Unfortunately, there is a lot of bad information in the vast majority of these answers and comments. It is so sad to see the blind leading the blind on this in such a prolific way.
NAT is not going anywhere and people that tell you "Oh, that NAT, what a terrible thing it is"..."Oh that NAT, it was nothing but a work around"...ad nasueum
If they start using language like that, move on to a real professional network architect for advice, not a weekend networking armchair warrior.
Do you need to load balance traffic to internal servers from the Internet? Well guess what, with IPv6 you can't do it the way you have been doing it....unless you use NAT!

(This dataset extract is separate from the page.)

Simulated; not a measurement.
{"title": "Selective deposition: RuCp₂ [bis(cyclopentadienyl)ruthenium] on a layer of the inhibitor Si(nPr)(OMe)₃ [trimethoxy(propyl)silane] on bare TiN(100)", "layer": {"each_molecule_binds_by": "Si(nPr)(OMe)₃ → SiC₅H₁₃O₂* + CH₃O*", "molecules_in_the_full_cell": 3, "molecules_per_nm2": 1.7, "note": "The layer is taken as given here, whether or not it would form and last at a process's temperature."}, "notation": "A star marks what is bound to the surface, and an inhibitor's group is written as its formula in square brackets.", "series": [{"series": "Selective deposition: RuCp₂ [bis(cyclopentadienyl)ruthenium] on a layer of Si(nPr)(OMe)₃ [trimethoxy(propyl)silane] on each surface", "what_changes": "the surface"}, {"series": "Selective deposition: each precursor on a layer of Si(nPr)(OMe)₃ [trimethoxy(propyl)silane] on bare TiN(100)", "what_changes": "the precursor"}, {"series": "Selective deposition: RuCp₂ [bis(cyclopentadienyl)ruthenium] on a layer of each inhibitor on bare TiN(100)", "what_changes": "the inhibitor"}], "method": {"slab": "The slab was cut from the bulk crystal, with 4 atomic layers. The lowest 2 are held at the bulk's places. Its pattern was then repeated in a wider cell. Learned potentials proposed the layer's packing. For this record DFT relaxed all but the 80 held atoms of the slab's 238 (Ti₈₀Si₃C₁₈H₄₈N₈₀O₉), in a periodic cell of 13.36 by 13.36 Å at 90° (1.78 nm²) that is 30 Å high. Those atoms and that height are the full layer's.", "dft": "Plane-wave PAW DFT, with a cutoff of 540 eV (around which the plane waves fade out), a 2×2 mesh of k-points shifted from Γ by 0.5 and 0.5 of a step, Gaussian smearing of 0.2 eV and a dipole correction. Each gas is one molecule in a box, at the same cutoff. Structures were converged on r²SCAN+rVV10's own forces, to 0.05 eV/Å, or at worst 0.1, unless a doubt says otherwise, by our optimiser, in which a learned potential only chooses the next point. Each energy is then a single point with a search for lower electronic states, magnetic ones included. The values in optB88-vdW and rev-vdW-DF2 are such single points on r²SCAN+rVV10's structures, and not those methods' own minima or saddles.", "search": "The structures were proposed by the potential PET-MAD (PET-MAD-S 1.6, learned from r²SCAN without spin), with D3(BJ) added. For binding, the whole precursor was dropped on the layer from up to 40 starts, and the lowest were briefly annealed with the layer. A reaction's own start counts as bound too, unless the potential's way in to it has a hump that would hinder it. A lower start behind such a hump is noted, or listed as a reaction if it binds by over 1.8 eV. Each search's energies count from the lowest, in DFT, of a few forms of the layer alone, among them any lower one that it had itself made. These reactions were searched, unless a note says otherwise: the sort that is fastest on the clean face and up to two others, at the roomiest places that the layer leaves, and the likeliest of a few sorts of attack on the inhibitor. For each, the precursor was lowered into the layer from up to 40 starts, held with its bonds half made, and annealed. The lowest structures were climbed to saddles, or scanned along those bonds. Where the top was low, the precursor was also drawn back out by stages, to look for a higher point on its way in. DFT then converged the best path's top and its products, but didn't follow the path between them. A saddle has a negative curvature in DFT along the reacting bonds, and may have soft unstable motions besides. Where none was reached, the top is a structure that springs held, without the springs' energy, which can lie above or below the true saddle. Where the way in has a top too, the values are for the one whose free energy at 500 K is estimated to be higher, and each rate takes whichever is higher by its own method and temperature. A second learned potential also annealed some of the best structures, and its structure is used where DFT found that clearly lower. A lower pose or path, or another reaction altogether, may exist.", "warnings": "The optimiser's points go through the program's interface for dynamics, which can warn of a trajectory's energy whenever the search jumps to an unrelated structure.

Yes, it is true. Some will say, oh you just use DSR/Direct server return load balancing. But they forget to tell you that you have to give up
1) Cookie insertion
2) Application acceleration
3) Port address translation
So if you want to run your internal servers on port 8080 but your external on port 80...Oh, so sad, no can do with IPv6....unless you are using good ole NAT! Not even with DSR.
Then add to that the "boasting" that people say "Oh, yeah all the IPv6 NAT proposals have failed...thank goodness" (and the empire dies to the sound of applause)
You know what that means? NAT is going to be terrible, if it even works at all with IPv6, because all the IPv6 zealots are in denial about the need for NAT/PAT intrinsically and the people doing it are doing it reluctantly. So sad, so poorly managed
So what do you do now that the truth has set you free and you can rise above the throngs of lemmings trying to use scare tactics to force your compliance?
You buy or continue to use a Loadbalancer or Firewall that acts as the public/private broder of your network. Public side interfaces host the same VIPs you already have but with a complimenting IPv6 address if you need it. Everything north of the Loadbalancer/Firewall layer is also dual stack IPv4/IPv6. On the inside interfaces of the Loadbalancer/Firewall they are all IPv4 and your entire internal network is IPv4 and it stays that way as long as you like. It is only your business. The Loadbalancer does NAT/PAT between outside and inside...because it already is and needs to for full featured load balancing and because now it also solves your external IPv6 problem.
Oh and to the sarcastic person who asked "What single security purpose does NAT serve"
Security is about Availability at the most fundamental level. Think about it, before you dismiss it.
Load balancers provide that Availability/Security and you HAVE to use NAT/PAT to do it properly regardless of the version of IP you are using.